When we were looking, the smallest was £25's worth, so that was what we bought. He said it would serve four. It seemed like a good idea to buy some fresh egg taglietelle to go with it.
Then we got home.
All our cook books think it is too fancy a topic to cover. There are no details on what to do with a truffle, how to store it, how to clean it, and hardly any recipes. There were a lot of little holes in the truffle, with fine sand and grit in. I tried using a toothbrush on its own, but resorted to water assistance. Straight after this, Hungerpang found an exhortation on the internet to avoid contaminating truffles with water.
I found only one recipe, which added merely butter, parmesan and grated nutmeg to the pasta, and grated the truffle over the top. This is easier said than done - it was quite brittle, and we ended up with chunks and fragments everywhere.
The result was pretty spectacular. Very pungent, a powerful gastronomic experience, but not necessarily the most pleasant in the world.
That used up only half of it. I had most of the rest for lunch today following the same recipe, discovering that a pototo peeler is an excellent tool for grating truffles with!
01 December 2006
I thought the only Conran restaurant worth going to was Plateau in Canary Wharf, but after last night have had to revise my ideas.
It was the service that really stood out. They managed that balance of being totally attentive and well drilled, without appearing formal or imposing. Hungerpang mentioned to one waiter that he would move to drinking red wine, and was instantly supplied with a clean glass by another waiter. The room was pleasant, perhaps a little draughty, but the view of Tower Bridge obscured by heavy scaffolding. We (eight of us) were pleased to be seated at a round table, which is much more fun for a sociable group.

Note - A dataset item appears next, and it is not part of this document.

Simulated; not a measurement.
{"formula": "MgPa8S17", "space_group": "C2/m", "property": "band gap", "method": {"name": "HSE06, without phonons or spin–orbit coupling", "program": "dft", "known_error": "We have no test on such magnets, and in our tests on four magnetic dioxides of actinides HSE06 missed the measured gap by 0.3 eV on average."}, "notes": ["The least direct gap is taken within one spin.", "HSE06's band edges were sought on its k-mesh, at points where the ground state's bands lie at or near their edges, and where its own levels pointed to a narrower gap. So a place that symmetry doesn't fix is usually taken from those bands, and is only rough.", "HSE06 with spin–orbit coupling isn't set up here for magnets.", "Spin–orbit coupling, which is left out, splits a partly filled f shell, and may change this gap markedly.", "Coordinates of k are in the reciprocal axes of the conventional cell.", "The remaining notes are on the crystal's structure and ground state.", "Few compounds of Pa have been made, so a missing competing phase is likelier than usual.", "A partly filled 5f shell has several states in r²SCAN, and a calculation can end in one that is up to 0.1 eV per atom above the lowest, with another gap and another ranking of the magnetic orders.", "r²SCAN puts the filled 5f levels of protactinium too high and the empty ones too low, which can close a gap, and then makes its magnetic order unreliable.", "r²SCAN can give a metal moments that are too large, or that the real one lacks, and can choose the wrong order."], "caution": "The crystal's structure or ground state is in some doubt; see the notes after the results.", "values": {"band_gap_eV": 1.57, "gap_type": "indirect", "valence_top_at": "near k = (0.67, 0, −0.17)", "conduction_bottom_at": "zone-boundary point k = (0, 0, 0.5)", "least_direct_gap_eV": 1.61, "least_direct_gap_at": "zone-boundary point k = (0, 0, 0.5)", "band_gap_with_spin_orbit_eV": null}, "structure": {"cell": {"a": 13.432, "b": 8.471, "c": 10.581, "beta": 101.59}, "sites": [["Mg", "2a", 0, 0, 0], ["Pa", "4i", 0.2025, 0, 0.4587], ["Pa", "4i", 0.3183, 0, 0.9805], ["Pa", "8j", 0.0601, 0.2401, 0.7], ["S", "2c", 0, 0, 0.5], ["S", "4i", 0.0594, 0, 0.2326], ["S", "4i", 0.2137, 0, 0.7208], ["S", "4i", 0.3035, 0, 0.2485], ["S", "4i", 0.48, 0, 0.8324], ["S", "8j", 0.1273, 0.3047, 0.4663], ["S", "8j", 0.1359, 0.1925, 0.963]], "relaxed_in": "r²SCAN", "starting_structure": "a guess, made by putting other elements into another crystal's structure, and relaxing or resizing it with learned potentials"}, "ground_state": {"method": "r²SCAN", "program": "dft", "energy_above_hull_meV_per_atom": 0, "band_gap_eV": 0.0, "band_gap_with_spin_orbit_eV": 0.0, "magnetic_order": "ferromagnetic"}, "notes_on_the_results": {"notes": ["Both edges belong to the majority spin.", "The structure was relaxed as a metal's, since r²SCAN leaves it no gap.", "The remaining notes are on the crystal's structure and ground state.", "The ground state's moments on protactinium are the spins alone, without the orbital moments that spin–orbit coupling brings. The real moments on protactinium, and their order, may be quite different, or they may vanish.", "Spin–orbit coupling takes the ground state's density of states at the Fermi level from 0.33 to 0.61 per eV per atom. So large a change may come from a sharp peak, and is then unreliable."]}, "run_times": {"this_property": ["HSE06 single point with band energies, 2 runs (26 atoms, 30 k-points, bands at 9 k-points, spin-polarised): 35 min to 2.5 h each on 32 vCPUs (Intel Xeon).", "PBEsol+U single point, with its SCF unconverged, 2 runs (26 atoms, 9 k-points, spin-polarised): 12 to 19 min each on 4 vCPUs (Intel Xeon).", "PBEsol+U single point (26 atoms, 9 k-points, spin-polarised): 13 min on 16 vCPUs (Intel Xeon).", "PBEsol+U single point (26 atoms, 9 k-points, spin-polarised): 45 s on 4 vCPUs (Intel Xeon).", "PBEsol+U search for the lowest filling of the orbitals (26 atoms, 9 k-points, spin-polarised, light settings): 12 min on 16 vCPUs (Intel Xeon).", "Together these used 108 vCPU-hours."]}}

The menu had a confusing layout - fairly typical Conran - so you could easily miss some of the main courses on offer. It was hearty British fare, with a special seasonal emphasis on game. The breads were excellent, and not particularly gimmicky or Italian. I chose game broth, a richly flavoured consommé with mushrooms and parsley. Others tried lambs kidneys on toast, smoked salmon, game terrine and potted shrimps. No-one tried any of the oysters on offer. For main course, the steak and kidney pudding appealed most to me. It came coated in gravy, so I couldn't tell if they'd achieved the elusive crisp crust, but not enough gravy to last me to the end. Portions are generous here, and I couldn't finish the pudding. Other things tried were fish and chips, venison shank, mushroom tartlet, pheasant with red cabbage. All were traditionally flavoured, pretty good, but no better than you could achieve at home with a little patience. Only 2 of us had space for afters, both opting for the bread-and-butter pudding, though angels on horseback attracted interest. The bread and butter pudding was huge! Fully a 5-inch cube of dense bread and custard. Hungerpang managed about 2/3rds of his (with a tablespoonful to me), but our friend could only manage a pathetic quantity. We all had coffee, which came with a few little chocolate petit fours of unimpeachable quality.

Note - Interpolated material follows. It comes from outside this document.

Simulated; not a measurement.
{"formula": "Rb2CdGeI6", "space_group": "R-3", "property": "relaxed structure and formation energy", "method": {"name": "r²SCAN+rVV10", "program": "our DFT code"}, "notes": ["The values with spin–orbit coupling rest on a further run, with no atom moved. All the others leave it out. In our tests on six compounds, our DFT code and VASP differed by 0.01 eV per atom on average in the coupling's effect on the formation energy.", "The hull is built from a list of measured and predicted phases of these elements, in the same method. Most of those were relaxed by a learned potential and then loosely by DFT, which in a few left the potential's cell as it was.", "The formation energy is relative to bcc Rb, hcp Cd, diamond Ge and solid I₂.", "Our list of phases has no other structure of this formula, so none was compared.", "The gap of a halide in r²SCAN+rVV10 is typically 25 to 35% too narrow, by our tests."], "structure": {"cell": {"a": 8.356, "c": 19.758}, "sites": [["Rb", "6c", 0, 0, 0.2502], ["Cd", "3a", 0, 0, 0], ["Ge", "3b", 0, 0, 0.5], ["I", "18f", 0.0005, 0.435, 0.2499]], "relaxed_in": "r²SCAN+rVV10", "before_relaxation": {"source": "a calculated one from the Alexandria database", "space_group": "R3", "cell": {"a": 8.543, "c": 24.294}, "sites": [["Rb", "3a", 0, 0, 0], ["Rb", "3a", 0, 0, 0.4856], ["Cd", "3a", 0, 0, 0.222], ["Ge", "3a", 0, 0, 0.7674], ["I", "9b", 0.0188, 0.4121, 0.5463], ["I", "9b", 0.0951, 0.7426, 0.3781]]}}, "values": {"formation_energy_eV_per_atom": -0.962, "energy_above_hull_meV_per_atom": 48, "cohesive_energy_eV_per_atom": 2.54, "band_gap_eV": 1.25, "gap_is_direct": false, "least_direct_gap_eV": 1.8, "density_g_per_cm3": 4.66, "volume_Å3_per_atom": 39.82, "magnetic_order": "none", "formation_energy_with_spin_orbit_eV_per_atom": -0.949, "band_gap_with_spin_orbit_eV": 1.16, "least_direct_gap_with_spin_orbit_eV": 1.63, "dimensions_of_bonding": 3, "is_polar": false, "nearest_neighbours_Å": {"Ge–I": 2.97, "Cd–I": 2.98, "Rb–I": 3.63}, "neighbours": {"Rb": "9 I (3 at 3.63, 3 at 4.11 and 3 at 4.12 Å) [3 more I at 4.72 Å]", "Cd": "6 I at 2.98 Å [CdI₆ octahedron]", "Ge": "6 I at 2.97 Å [GeI₆ octahedron]", "I": "1 Ge at 2.97 Å, 1 Cd at 2.98 Å (Ge–I–Cd 159°) and 3 Rb (1 at 3.63, 1 at 4.11 and 1 at 4.12 Å)"}, "lowest_mixture_of_other_formulas": [{"formula": "RbCdI3", "space_group": "Pnma", "share_of_atoms": 0.5, "formation_energy_eV_per_atom": -1.129, "structure_is_by_analogy": true}, {"formula": "RbGeI3", "space_group": "P2_12_12_1", "share_of_atoms": 0.5, "formation_energy_eV_per_atom": -0.89, "structure_is_from": "the Materials Project"}], "energy_above_that_mixture_meV_per_atom": 48}, "notes_on_the_results": {"notes": ["DFT reaches this structure both by itself and after a learned potential has taken the relaxation's first steps. No distortion of lower symmetry was looked for, except any that an order of spins or orbitals brings, so the crystal may be unstable against one.", "The crystal's relaxation began in space group R3 with 10 atoms in the primitive cell, and ended within 0.03 Å of the higher symmetry of space group R-3.", "Through its 6 I, Cd shares corners with 6 Ge. Through its 6 I, Ge shares corners with 6 Cd. That count leaves out Rb.", "No moments survive from a start with parallel spins.", "The band gap is indirect, from the zone-boundary point k = (0, 0.5, 1) to the zone-boundary point k = (0.5, 0, 0.5). The least direct gap lies at the zone-boundary point k = (0.5, 0, 0.5). Here k is in the reciprocal axes of the conventional cell."], "on_the_method": {"known_error": "On compounds with a large volume per atom in our tests, it missed measured formation enthalpies by 0.06 eV per atom and volumes by 1.7% on average. Its competing phases and elements may have used any of our builds. Put on one zero, their energies agreed within 0.13 meV per atom in nine of ten, but about one magnetic run in fifty ended in another state."}}, "run_times": {"relaxation_and_ground_state": ["The learned potential PET-MAD, first guess at the structure, which DFT may not use (10 atoms): 13 s on 4 vCPUs (AMD EPYC).", "Our DFT code, r²SCAN+rVV10 single point, 3 runs (10 atoms): from 10 s (16 k-points) to 43 s (3×3×3 k-mesh, spin-polarised) on 4 vCPUs (Intel Xeon), summing to 91 s.", "Our DFT code, r²SCAN+rVV10 relaxation, 2 runs (10 atoms): 16 s (98 k-points, 2 steps) and 20 s (3×3×3 k-mesh, 9 steps) on 16 vCPUs (Intel Xeon).", "Our DFT code, r²SCAN+rVV10 relaxation, 2 runs (10 atoms, 16 k-points): 16 s (2 steps) and 77 s (11 steps) on 4 vCPUs (Intel Xeon).", "Our DFT code, r²SCAN+rVV10 single point with band energies, 2 runs (10 atoms, 3×3×3 k-mesh): 16 s (bands at 45 k-points) and 20 s (bands at 52 k-points) on 16 vCPUs (Intel Xeon).", "Our DFT code, r²SCAN+rVV10 single point with band energies (10 atoms, 3×3×3 k-mesh, bands at 7 k-points): 31 s on 4 vCPUs (Intel Xeon).", "Our DFT code, r²SCAN+rVV10+SOC single point with band energies (10 atoms, 16 k-points, bands at 9 k-points): 21 s on 16 vCPUs (Intel Xeon).", "Together these used 40 vCPU-minutes."]}}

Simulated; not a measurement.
{"formula": "Mg3Nb6O11", "space_group": "P-3m1", "property": "core-level shift in X-ray photoemission", "of": {"line": "Mg 2p", "reference": "magnesium, in space group 194"}, "method": {"name": "r²SCAN without spin–orbit coupling, with a core electron taken out of one atom in a supercell of 120 atoms, and the valence electrons relaxed (ΔSCF). Our own script subtracts the reference crystal's result", "program": "VASP 6.6.1, with our DFT code and pydefect 0.10.1 for a charged supercell's images", "known_error": "In our tests on 16 lines of oxides with a gap, 11 shifts were 0.4 to 1.5 eV above the measured ones, by 1.1 on average, and the others, which were Ti's and those of the narrow-gap Bi₂O₂Se, were up to 0.8 below them."}, "notes": ["The hole leaves the supercell charged. The screening part includes a correction of +0.23 eV for its periodic images, with the electrons' permittivity of 5.0 to 7.7 that our DFT code gives in r²SCAN.", "Where Mg is bonded to oxygen or fluorine, as here, its line is less sure than usual. In our tests on oxides, a second code's shifts differed from VASP's by 0.3 to 0.5 eV.", "Counted from the valence band's top, as the known error's measurements of such crystals are too, a shift tells as much of that top as of the atom's charge. Counted from the Fermi level, as most spectra are, the line would lie higher by up to that top's real distance from the conduction band. The top is r²SCAN's, whose error differs between kinds of state, so a small shift between two crystals with unlike tops may be the functional's.", "The sites of Mg are numbered as the structure lists them, and a value without a site is the mean over its atoms.", "A positive shift is a higher binding energy than the reference's. The initial-state part is from the level's depth in the ground state, and the screening part is positive where the hole is screened less well than in the reference. Satellites, vibrations and surfaces are left out.", "The level's depth is from the crystal's own cell, and the screening part from two runs of the supercell with the same settings, with the hole and without. There the hole's atom is a species of its own, and the others may have softer PAW files.", "The reference was calculated at its measured structure."], "values": {"binding_energy_from_the_valence_band_top_eV": 50.37, "binding_energy_shift_eV": 0.87, "initial_state_part_eV": -0.93, "screening_part_eV": 1.8, "binding_energy_from_the_valence_band_top_by_site_eV": {"Mg1": 50.32, "Mg2": 50.4}, "binding_energy_shift_by_site_eV": {"Mg1": 0.82, "Mg2": 0.9}, "initial_state_part_by_site_eV": {"Mg1": -0.95, "Mg2": -0.91}, "screening_part_by_site_eV": {"Mg1": 1.77, "Mg2": 1.81}, "counted_from": "the valence band's top", "reference_counted_from": "the Fermi level"}, "structure": {"cell": {"a": 6.049, "c": 7.467}, "sites": [["Mg", "1a", 0, 0, 0], ["Mg", "2d", "1/3", "2/3", 0.0765], ["Nb", "6i", 0.1544, 0.8456, 0.653], ["O", "2d", "1/3", "2/3", 0.8123], ["O", "3f", 0.5, 0, 0.5], ["O", "6i", 0.1559, 0.8441, 0.1733]], "relaxed_in": "r²SCAN", "starting_structure": "a measured one from the Crystallography Open Database"}, "ground_state": {"method": "r²SCAN", "program": "our DFT code", "energy_above_hull_meV_per_atom": 0, "magnetic_order": "none"}, "notes_on_the_results": {"notes": ["The remaining notes are on the crystal's structure and ground state.", "At its size, the gap in r²SCAN is typically 20 to 40% too narrow, by our tests, and can be under half the real one."]}, "run_times": {"this_property": ["Our DFT code, r²SCAN DFPT permittivity and Born charges with their ground state (20 atoms, 144 k-points, 144-point k-mesh for the density and further k-points of its own for the field's response): 20 s on 16 vCPUs (AMD EPYC).", "pydefect, image-charge correction: 2 s on 4 vCPUs (AMD EPYC).", "Its runs, timed or not, include those on its reference."]}}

The thing I really didn't like about this place with its jolly atmosphere (a bit too loud, perhaps) was the prices of the wines. In trying to find something under £40 pound a bottle, you could look through several sections without joy. I repeatedly had to rebuff the somelier's recommendations with a "no, that's out of our price range", and really struggled to find 4 bottles to drink. We had an Argentinian Malbec called Clos de los Siete (£36), a couple of bottles of Rioja Marques de Riscal 2002 (£29.75), a Portuguese Douro wine called Quinta de la Rosa (£29.95), and a white Verdejo, Jose Pariente from Rueda in Spain for £25.75. These are almost the only wines under £30 on the list.
The bill came to £73.50 per person, which was a good effort on our part in contrast with the previous trip to Gaucho Grill, which tallied up to over £90 a head.